What You Should Feel
If you are doing this drill correctly, the movement should feel athletic and decisive, not forced or complicated. The best sensations are usually very simple.
- A quick move into the lead foot near the end of the backswing
- The lead knee accepting pressure with a slight bend instead of a stiff brace
- Pressure shifting without the chest lunging forward
- The body starting the downswing before the arms actively pull
- The arms extending through the strike as a reaction to the push from the ground
- The club brushing the ground consistently, which shows improving low-point control
A good checkpoint is this: you should feel as though you get into the lead side quickly, and then out of it as you rotate through. The pressure goes in early, then the body keeps moving so you do not get stuck there.
Common Mistakes to Avoid
- Turning it into a walk. If the trail foot never leaves the ground before the lead foot lands, you lose the athletic force this drill is meant to train.
- Lunging the upper body toward the target. The pressure should shift without your chest diving forward.
- Pulling the arms down too soon. That defeats the purpose. Train the step to start the downswing.
- Locking the lead knee. You want the knee to absorb force, not jam straight.
- Stepping too late. The move should happen as the backswing is finishing, not halfway into the downswing.
- Forgetting ground contact. If you cannot brush the turf in the right place, the sequence is not yet organized.
How This Fits Your Swing
The Sasho Two Step is more than a balance drill. It helps solve a common transition problem: the arms try to start down before the body has shifted and pushed into the lead side.

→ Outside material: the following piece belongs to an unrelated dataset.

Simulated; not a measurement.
{"formula": "Y3O4Br", "space_group": "Cmcm", "property": "point defect", "of": {"defect": "interstitial Y"}, "method": {"name": "HSE06 supercell at one k-point, with the atoms held where r²SCAN left them after a search in PBEsol, and corrected for its size", "program": "VASP 6.6.1, with our DFT code for the band gap and the permittivities, and pydefect 0.10.1 for the correction"}, "notes": ["Charges from +3 to −1 were calculated, in a supercell of 80 atoms whose images lie 11.6 Å apart. There, at one mean-value k-point, away from Γ, VASP relaxed 17 defect structures with PBEsol, and then, with r²SCAN, the best at each charge that the defect held. A relaxation stops, often at its first step in the second functional, once it is predicted to gain under 4 meV more in the first or 8 meV in the second, and that gain is counted. One that runs out of steps may have up to 50 meV left. The size correction (after Kumagai and Oba) uses a static permittivity of 9.4 to 15.0 by axis.", "Each charge's spin was chosen at a k-point that splits degenerate levels, and in PBEsol unless another came close there, so a higher one may be the true one. Only its likeliest places were calculated, so a lower one may have been missed. Only the nearest neighbours are listed, so longer bonds may be left out.", "The remaining notes are on the crystal's structure and ground state.", "The gap in r²SCAN is typically 20 to 30% too narrow, by our tests."], "caution": "Some of these results are doubtful; see the notes after them.", "values": {"host_band_gap_eV": 5.77, "stable_charges": [3, 2, 1, 0], "transition_levels": [{"charges": "+3/+2", "above_valence_band_eV": 4.37, "below_conduction_band_eV": 1.41}, {"charges": "+2/+1", "above_valence_band_eV": 4.63, "below_conduction_band_eV": 1.15}, {"charges": "+1/0", "above_valence_band_eV": 5.57, "below_conduction_band_eV": 0.2}]}, "structure": {"cell": {"a": 4.064, "b": 11.721, "c": 11.616}, "sites": [["Y", "4c", 0, 0.3819, 0.25], ["Y", "8f", 0, 0.3141, 0.603], ["O", "4c", 0, 0.5666, 0.25], ["O", "4c", 0, 0.809, 0.25], ["O", "8f", 0, 0.27, 0.0896], ["Br", "4a", 0, 0, 0]], "relaxed_in": "r²SCAN", "starting_structure": "a calculated one from the Materials Project"}, "ground_state": {"method": "r²SCAN", "program": "our DFT code", "energy_above_hull_meV_per_atom": 0, "magnetic_order": "none"}, "notes_on_the_results": {"notes": ["VASP then ran HSE06 on five of the defect's structures and on the perfect cell, with the atoms held. Those are the states that were stable in r²SCAN or might become so, and the hybrid hasn't tested any other charge. The valence-band top is the perfect cell's highest level, moved by r²SCAN's step from its k-point to the true top, and the gap of 5.8 eV is HSE06's by our DFT code.", "As the Fermi level rises through the gap, the defect's charge goes from +3 to +2, then +1, then 0. (+3/+2) lies 4.37 eV above the valence-band top and 1.41 eV below the conduction-band bottom. (+2/+1) lies 4.63 eV above the valence-band top and 1.15 eV below the conduction-band bottom. (+1/0) lies 5.57 eV above the valence-band top and 0.20 eV below the conduction-band bottom. No negative state was found to be stable in the gap (though the crossing (0/−1) lies only 0.30 eV inside the conduction band).", "Counting from the valence-band top, the study from r²SCAN's energies, in the same gap, has (+3/+2) at 4.31 eV; (+2/+1) at 4.54 eV; (+1/0) at 5.49 eV.", "At a charge of +3, it has 4 O at 2.12 to 2.26 Å and 2 Br at 3.08 Å. At a charge of +2, with one unpaired electron and 54% of the atoms' spin on one Y, it has 6 O at 2.22 to 2.89 Å and 2 Br at 3.14 Å. At a charge of +1, with two unpaired electrons and 55% of the atoms' spin on one Y, it has 6 O at 2.29 to 2.97 Å and 2 Br at 3.12 Å. At a charge of 0, with one unpaired electron and 52% of the atoms' spin on one Y, it has 6 O at 2.35 to 2.89 Å and 2 Br at 3.15 Å.", "HSE06 often makes so wide a gap too narrow, by a few tenths of an eV or, in the widest, by over 2 eV, so levels may lie further from one edge or both than is given, and one just inside the true gap may be missed."], "on_the_method": {"known_error": "This sort of defect wasn't checked systematically, but donors' levels deeper than 0.1 eV were 0.3 eV from measured ones on average, and anion vacancies' 0.5 eV."}}, "run_times": {"this_property": ["Our DFT code, r²SCAN single point (16 atoms, 40 k-points): 7 s on 4 vCPUs (Intel Xeon 6975P-C).", "Our DFT code, HSE06 single point with band energies (16 atoms, 24 k-points, bands at 1 k-point): 62 s on 16 vCPUs (AMD EPYC).", "Our DFT code, r²SCAN single point with band energies (16 atoms, 96 k-points, bands at 4 k-points): 12 s on 4 vCPUs (AMD EPYC).", "Our DFT code, r²SCAN DFPT Γ-point phonons, permittivity and Born charges with their ground state (16 atoms, 40 k-points, further k-points of its own for the field's response): 46 s on 16 vCPUs (AMD EPYC).", "pydefect, finite-size charge corrections, 24 runs: 2 to 3 s each on 4 vCPUs (AMD EPYC), summing to 66 s.", "Its runs, timed or not, include those on the perfect crystal, and the semilocal search for the defect's structures."]}}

When that happens, you can get steep, stuck, or inconsistent with contact because the sequence is out of order.
This drill restores the proper chain of events. First, you move pressure into the lead leg. Then you push, rotate, and let the club respond. That is a powerful example of how the body swings the arms. Instead of manufacturing speed with your hands, you create the conditions for the club to be delivered more naturally.
It is especially useful if you struggle with:
- Hanging back through impact
- Poor weight shift with the driver or fairway woods
- Starting the downswing with the arms
- Thin or heavy contact caused by a poor low point
- Transition that feels slow, late, or disconnected
Used well, this drill gives you a clearer sense of when to shift, how hard to push, and how that pressure movement supports the rest of the swing. The result is a transition that is quicker, better sequenced, and much more athletic.